## SELECTED TEXT

Re: Discuss: AIP-67 (multi team) now that AIP-82 (External event driven dags) exists

Jarek Potiuk Mon, 23 Jun 2025 03:21:14 -0700

My counter-points:


> 1. Managing a multi team deployment is not materially different from
> managing a deployment per team
>

It's a bit easier - especially when it comes to upgrades (especially in the
case we are targetting when we are not targetting multi-tenant, but several
relatively closely cooperating teams with different dependncy requiremens
and isolation need.

2. The database changes were quite wide-reaching
>

Yes. that is addressed.


> 3. I don’t believe the original AIP (again, I haven’t read the updated
> proposal or recent messages on the thread. yet) will meet what many users
> want out of a multiteam solution
>

I think we will only see when we try. A lot of people thing they would,
even if they are warned. I know at least one user (Wealthsimple) who
definitely want to use it and they got a very detailed explanation of the
idea and understand it well. So I am sure that **some** users would. But we
do not know how many.


> To expand on those points a bit more
>
> On 1. The only components that are shared are, I think, the scheduler and
> the API server, and it’s arguable if that is actually a good idea given
> those are likely to be the most performance sensitive components anyway.

## PARTS OF THE EXERCISE
1) Why does the author of the mailing list message on AIP-67 feel sure that some users would want the multi team solution? Answer in one or two sentences.
2) Do these statements agree with the mailing list message on AIP-67? Reply yes or no to each and quote the words that decide it.
(a) The reply says that the point about wide-reaching database changes has been addressed.
(b) The author of the reply knows how many users would want to use the solution.
(c) According to the quoted point 1, managing a multi team deployment differs materially from managing a deployment per team.
3) In the mailing list message on AIP-67, which two components does the quoted text name as the only ones it thinks are shared?

## DATA TO EXAMINE

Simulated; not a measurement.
{"series": "Al in place of Si at the dislocations of 4H-SiC", "what_changes": "the dislocation", "about": "These values are gathered from the members' own records, and the series may have further members that aren't given here. A pair of members is compared in the methods that have both. The methods disagree on it if two put it in opposite orders, each by more than any stated margin, and it's otherwise too close to tell if one is within that margin. Signs are counted likewise. A percentage is null where the mean size is within the margin. Agreement between methods doesn't show that they're right.", "quantities": [{"quantity": "the binding energy at the best place found, with the Fermi level at mid-gap unless a note says otherwise, in eV (positive for attraction)", "methods_and_checks": ["Plane-wave PAW DFT, on periodic arrays of dislocations 1 to 4 nm apart. r²SCAN relaxed the structures, and the other methods are single points. This kind of calculation missed its small check against measurements. In Si, r²SCAN binds neutral O 44% and neutral B 90% more strongly than measured, and neutral Au 53% more weakly, though measurements average over sites. A weaker check of sites, mostly against images of nitride alloys, passed with 9 of 10: in eight cases in GaN, AlN and diamond (four from one experiment) r²SCAN puts the solute on the observed side of the core, as its size alone would, and in GaN it picks the dislocation that gathers more Al, but not the one that gathers more Mg. Binding energies in other hosts, and the charge levels, are unchecked."], "members": [{"member": "basal 30° Shockley partial (C core)", "note": "Its charge is −1 at the core and −1 in the perfect crystal.", "r²SCAN": 0.37, "HSE06": 0.38, "dielectric-dependent r²SCAN hybrid": 0.39}, {"member": "basal 30° Shockley partial (Si core)", "note": "Its charge is −1 at the core and −1 in the perfect crystal.", "r²SCAN": 0.35, "HSE06": 0.36, "dielectric-dependent r²SCAN hybrid": 0.37}, {"member": "basal 90° Shockley partial (C core; double period)", "note": "Its charge is −1 at the core and −1 in the perfect crystal.", "r²SCAN": 0.49, "HSE06": 0.49, "dielectric-dependent r²SCAN hybrid": 0.51}, {"member": "basal 90° Shockley partial (Si core; double period)", "note": "Its charge is −1 at the core and −1 in the perfect crystal.", "r²SCAN": 0.57, "HSE06": 0.59, "dielectric-dependent r²SCAN hybrid": 0.59}, {"member": "threading edge (a-type) dislocation", "note": "Its charge is −1 at the core and −1 in the perfect crystal. Its record lists doubts.", "r²SCAN": 1.26, "HSE06": 1.34, "dielectric-dependent r²SCAN hybrid": 1.24}], "agreement": {"margin": 0.03, "all methods": {"on_each_member's_sign": {"agree": 5, "disagree": 0}, "on_each_pair's_order": {"agree": 9, "disagree": 0, "too_close_to_tell": 1}}, "HSE06 against r²SCAN": {"on_each_member's_sign": {"agree": 5, "disagree": 0}, "on_each_pair's_order": {"agree": 9, "disagree": 0, "too_close_to_tell": 1}, "mean_difference": 0.024, "mean_absolute_difference_as_percent_of_the_mean_size": 3.9, "mean_absolute_difference_in_changes_between_members_as_percent_of_their_mean_size": 8.4}, "dielectric-dependent r²SCAN hybrid against r²SCAN": {"on_each_member's_sign": {"agree": 5, "disagree": 0}, "on_each_pair's_order": {"agree": 9, "disagree": 0, "too_close_to_tell": 1}, "mean_difference": 0.012, "mean_absolute_difference_as_percent_of_the_mean_size": 3.3, "mean_absolute_difference_in_changes_between_members_as_percent_of_their_mean_size": 4.0}}}]}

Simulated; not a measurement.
{"formula": "Ni(OH)2", "space_group": "P-3m1", "property": "orbital make-up of the electronic states", "method": {"name": "r²SCAN+U+rVV10 (U = 2.4 eV on Ni), with Löwdin's projections of the states", "program": "our DFT code", "known_error": "In our tests on eleven compounds of Cr to Ni, VASP's U, which acts on other orbitals than our DFT code's, gave the d states 1 to 9 points more of the valence edge, in one made the lowest empty state another band's, and moved the d states' centre up by up to 0.4 eV and the anion's p down by up to 0.6 in the five where those were compared, while another choice of orbitals often changes a share by 10 to 60% of itself."}, "notes": ["Our DFT code projects the states on free atoms' orbitals, made orthogonal by Löwdin's method, and our own script averages over energy, so counts and shares are approximate.", "A shell's centre is the mean energy of the middle 80% of its filled states, over all its element's atoms, and its marks are the means around their 10% and 90% points. Its count includes its share of the bonds, so a formally empty shell has one too.", "What a shell has below the lowest energy that is counted, as in the 2s bands of N, O and F, is left out, so its count can be short.", "Energies are from the valence-band top, and states are counted down to −12 eV. A shell may have gaps between its marks, so its centre is a mean and needn't be a level. Weight in a distant band can pull a mark far out, and the centre too.", "The U lowers the filled states of the shell that it acts on and raises the empty ones, so these figures depend on its size.", "The shares of the highest filled and the lowest empty state are means over any states that are degenerate with them. Those within 0.3 eV can differ, since a flatter band nearby can outweigh that state.", "The remaining notes are on the crystal's structure and ground state.", "In our tests on oxides of divalent Mn or Ni, the gap in r²SCAN with a U was mostly too narrow, by up to 1.8 eV.", "r²SCAN+U+rVV10 can choose the wrong magnetic order, or give one to a crystal that really has none."], "caution": "Some of these results are doubtful; see the notes after them.", "structure": {"cell": {"a": 3.124, "c": 4.474}, "sites": [["Ni", "1a", 0, 0, 0], ["O", "2d", "1/3", "2/3", 0.2267], ["H", "2d", "1/3", "2/3", 0.4421]], "relaxed_in": "r²SCAN+U+rVV10 (U = 2.4 eV on Ni)", "starting_structure": "a calculated one from the Materials Project"}, "values": {"filled_shells": {"Ni 3d": {"electrons_per_atom": 8.2, "centre_eV": -2.42, "lower_mark_eV": -5.3, "upper_mark_eV": -1.0}, "O 2p": {"electrons_per_atom": 5.2, "centre_eV": -3.9, "lower_mark_eV": -7.4, "upper_mark_eV": -1.0}, "H 1s": {"electrons_per_atom": 0.3, "centre_eV": -6.67, "lower_mark_eV": -7.9, "upper_mark_eV": -3.2}}, "shares_within_0.3_eV_of_the_valence_band_top_percent": {"O 2p": 69, "Ni 3d": 30, "the rest": 1}, "shares_within_0.3_eV_of_the_conduction_band_bottom_percent": {"H 1s": 28, "O 2p": 4, "Ni 3d": 2, "the rest": 67}, "shares_of_the_highest_filled_state_percent": {"O 2p": 67, "Ni 3d": 32, "the rest": 1}, "shares_of_the_lowest_empty_state_percent": {"H 1s": 27, "O 2p": 1, "the rest": 71}}, "ground_state": {"method": "r²SCAN+U+rVV10", "program": "our DFT code", "energy_above_hull_meV_per_atom": 0, "magnetic_order": "antiferromagnetic"}, "notes_on_the_results": {"notes": ["The rest of the states lies in shells that aren't named, such as most elements' outer s, or in no orbital, as between the atoms. At the conduction-band bottom it is so large that the named shells are a poor description. Most metals' empty p shells aren't projected on, so their neighbours' counts and shares take in part of that weight."]}, "run_times": {"this_property": ["Our DFT code, r²SCAN+U+rVV10 single point with density of states (10 atoms, 243 k-points, 2,800-point k-mesh for the density of states, spin-polarised): 17 s on 16 vCPUs (AMD EPYC)."]}}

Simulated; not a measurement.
{"material": "amorphous Fe₅₇B₂₅Nb₁₈", "nominal_atomic_percent": {"B": 25.0, "Fe": 57.0, "Nb": 18.0}, "how_its_cells_were_made": "The learned potential PET-OMat-S 1.0 cooled 4 melts of about 100 atoms (starting temperature 2700 to 3700 K) at 75 to 100 K/ps, with its pressure corrected to DFT's, to 45% of their starting temperature, and then to 300 K in a few ps. VASP, in r²SCAN at one k-point, with collinear spin from a ferromagnetic start, then relaxed each glass's atoms and volume at 0 K. So fast a quench leaves more disorder than a real glass has, and the composition may really crystallise or unmix.", "cell": "Number 1 of 4. One cell's values scatter about the glass's.", "atoms_in_the_cell": {"B": 24, "Fe": 56, "Nb": 18}, "structure": {"method": "A learned potential's quench, relaxed in r²SCAN by VASP.", "cubic_cell_side_angstrom": 10.365, "positions_angstrom": {"B": [[1.0, 0.68, 8.38], [9.29, 1.21, 5.77], [9.11, 2.22, 2.58], [4.74, 7.35, 5.85], [5.06, 1.26, 0.68], [3.66, 8.97, 1.51], [5.89, 6.16, 2.54], [4.68, 6.98, 9.84], [2.81, 5.26, 7.43], [1.16, 2.91, 5.57], [1.65, 3.71, 10.24], [5.52, 2.75, 4.38], [9.98, 9.42, 1.12], [8.59, 8.53, 6.18], [5.6, 8.13, 7.12], [2.24, 10.04, 5.78], [6.38, 3.41, 7.77], [7.54, 6.46, 8.84], [7.9, 9.42, 8.88], [7.95, 0.83, 8.83], [2.17, 1.84, 2.94], [8.52, 7.55, 4.68], [5.46, 3.74, 9.2], [1.78, 6.64, 6.71]], "Fe": [[0.27, 7.75, 0.02], [3.14, 0.69, 7.75], [6.77, 4.07, 3.06], [2.82, 10.2, 3.67], [9.1, 1.44, 0.54], [4.52, 4.55, 3.53], [6.85, 1.89, 1.88], [0.65, 0.41, 2.2], [3.94, 6.01, 1.6], [10.04, 6.99, 6.31], [7.49, 6.81, 6.7], [3.01, 0.71, 1.35], [8.99, 5.8, 10.24], [7.55, 2.87, 9.62], [1.14, 1.64, 10.15], [6.48, 8.46, 5.34], [6.89, 0.11, 0.04], [2.41, 5.97, 3.43], [2.89, 3.63, 1.64], [9.05, 7.74, 8.35], [6.96, 8.23, 3.07], [5.42, 10.05, 1.97], [4.34, 2.11, 2.76], [8.6, 5.24, 5.13], [5.66, 1.61, 8.83], [3.57, 5.68, 5.57], [9.82, 4.05, 3.49], [1.04, 4.97, 5.8], [1.92, 3.76, 3.81], [7.83, 2.28, 4.4], [7.91, 10.26, 5.23], [9.19, 10.13, 7.31], [9.67, 1.93, 8.32], [0.87, 1.03, 6.4], [9.61, 3.21, 6.01], [0.6, 2.82, 1.73], [5.28, 3.31, 0.85], [4.22, 9.51, 6.08], [8.52, 3.82, 1.33], [6.31, 6.19, 4.62], [5.53, 1.77, 6.32], [6.44, 10.03, 7.43], [9.81, 9.99, 9.56], [0.21, 1.75, 4.1], [6.28, 8.03, 8.98], [3.52, 2.19, 9.77], [4.18, 3.36, 7.48], [6.49, 3.98, 5.74], [7.7, 1.94, 7.07], [2.7, 7.5, 0.07], [2.33, 7.92, 5.19], [10.01, 3.69, 9.86], [1.9, 9.73, 10.0], [5.55, 7.84, 1.13], [0.19, 6.52, 4.04], [9.53, 8.24, 2.71]], "Nb": [[1.62, 3.15, 7.86], [3.46, 7.54, 7.91], [3.48, 4.95, 9.66], [8.3, 6.1, 2.62], [0.82, 5.45, 1.35], [1.13, 8.83, 7.6], [4.47, 9.67, 9.75], [0.03, 9.38, 4.82], [8.57, 4.66, 7.81], [6.4, 5.51, 0.24], [5.66, 0.37, 4.23], [4.39, 7.83, 3.56], [8.08, 8.12, 0.46], [0.92, 5.87, 8.7], [1.62, 8.26, 2.33], [8.34, 0.04, 2.72], [5.49, 5.69, 7.74], [3.16, 1.94, 5.27]]}}, "density": {"method": "The volume that VASP's r²SCAN gave after the learned potential's quench.", "known_error": "Against 31 measured amorphous metals it was 3% high on average, and its root-mean-square error in a change was 9%.", "g_per_cm3": 7.54}}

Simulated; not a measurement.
{"formula": "Ca2Ru2O7", "space_group": "Fd-3m", "property": "magnetic ground state among collinear orders", "method": {"name": "r²SCAN", "program": "dft", "known_error": "On insulators without a U in our tests, it told rightly whether a magnet has a net moment or is an antiferromagnet in 124 of 135, missed measured ordered moments by 0.4 μB on average, and gave an order to 9 of 22 that really have none."}, "notes": ["The moments are spins alone, and a site's is that within a sphere whose radius is about 0.4 of its atom's shortest bond. That holds only a third to three quarters of a 4d or 5d ion's spin.", "A label such as O2 counts that element's sites, in the structure's order.", "A real form can lie above another if it is made at high pressure or temperature. DFT can also misrank two forms, as r²SCAN puts rutile above anatase, and hcp Co above bcc."], "caution": "Some of these results are doubtful; see the notes after them.", "values": {"magnetic_order": "antiferromagnetic", "kind_of_order_is_decided_in_this_method": true, "net_moment_μB_per_formula_unit": 0.0, "site_moments_μB": {"Ru": [1.37, -1.37], "O2": [0.16, -0.16, 0.0]}, "list_of_orders": [{"order": "the ground state's order (spins opposed in 2/3 of the Ru–Ru pairs at 3.61 Å and 1/3 at 6.26 Å)", "energy_meV_per_magnetic_atom": -106}, {"order": "spins opposed in 2/3 of the Ru–Ru pairs at 3.61 Å and 2/3 at 6.26 Å", "energy_meV_per_magnetic_atom": -99}, {"order": "spins opposed in half of the Ru–Ru pairs at 3.61 Å and half at 6.26 Å", "energy_meV_per_magnetic_atom": -77}, {"order": "spins opposed in 1/3 of the Ru–Ru pairs at 3.61 Å and 2/3 at 6.26 Å", "energy_meV_per_magnetic_atom": -61}, {"order": "parallel spins", "energy_meV_per_magnetic_atom": 0}]}, "structure": {"origin_choice": 2, "cell": {"a": 10.196}, "sites": [["Ca", "16c", 0, 0, 0], ["Ru", "16d", 0.5, 0.5, 0.5], ["O", "8a", 0.125, 0.125, 0.125], ["O", "48f", 0.4311, 0.125, 0.125]], "relaxed_in": "r²SCAN", "starting_structure": "a calculated one from the Materials Project"}, "measured": ["Measurements find no magnetic order, down to 2 K, from the magnetic susceptibility, on unoriented single crystals (with spins that freeze as a glass below 23 K; Munenaka and Sato, arXiv:cond-mat/0608593, 2006)."], "ground_state": {"method": "r²SCAN", "program": "dft", "energy_above_hull_meV_per_atom": 9}, "notes_on_the_results": {"notes": ["By their coarse meshes of k-points, the list's energies can be several meV off.", "The crystal lies 9 meV per atom above another structure of this formula, one built by analogy with a form of Ca₂Os₂O₇, in space group Ima2.", "Spins are opposed in 2/3 of the Ru–Ru pairs at 3.60 Å.", "This is the lowest state found from six collinear starts. The list's distances and energies, per Ru, are from rougher runs with fewer k-points, on the structure relaxed from parallel spins. With the two compared states relaxed and with the full k-points, this state lies 134 meV per Ru below parallel spins. The list leaves out the state without moments, which lies at +257.", "In its magnetic order, a distortion shifts atoms by up to 0.05 Å, which is averaged out in the structure that is given. Before that averaging, Ru has 6 O (2 at 1.92, 2 at 1.93 and 2 at 1.96 Å).", "Without a U, the gap in r²SCAN of a compound with moments on an open d shell can be several times too narrow.", "The ground state leaves out spin–orbit coupling, which is strong on Ru, and can change or remove the moments, and with them the order and any gap."]}}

## SOLUTIONS TO EACH TASK
1) The author knows at least one user, Wealthsimple, who definitely wants to use it. That user got a very detailed explanation of the idea and understands it well.

2)
(a) Yes: "Yes. that is addressed."
(b) No: "we do not know how many"
(c) No: "is not materially different from"

3) The scheduler and the API server.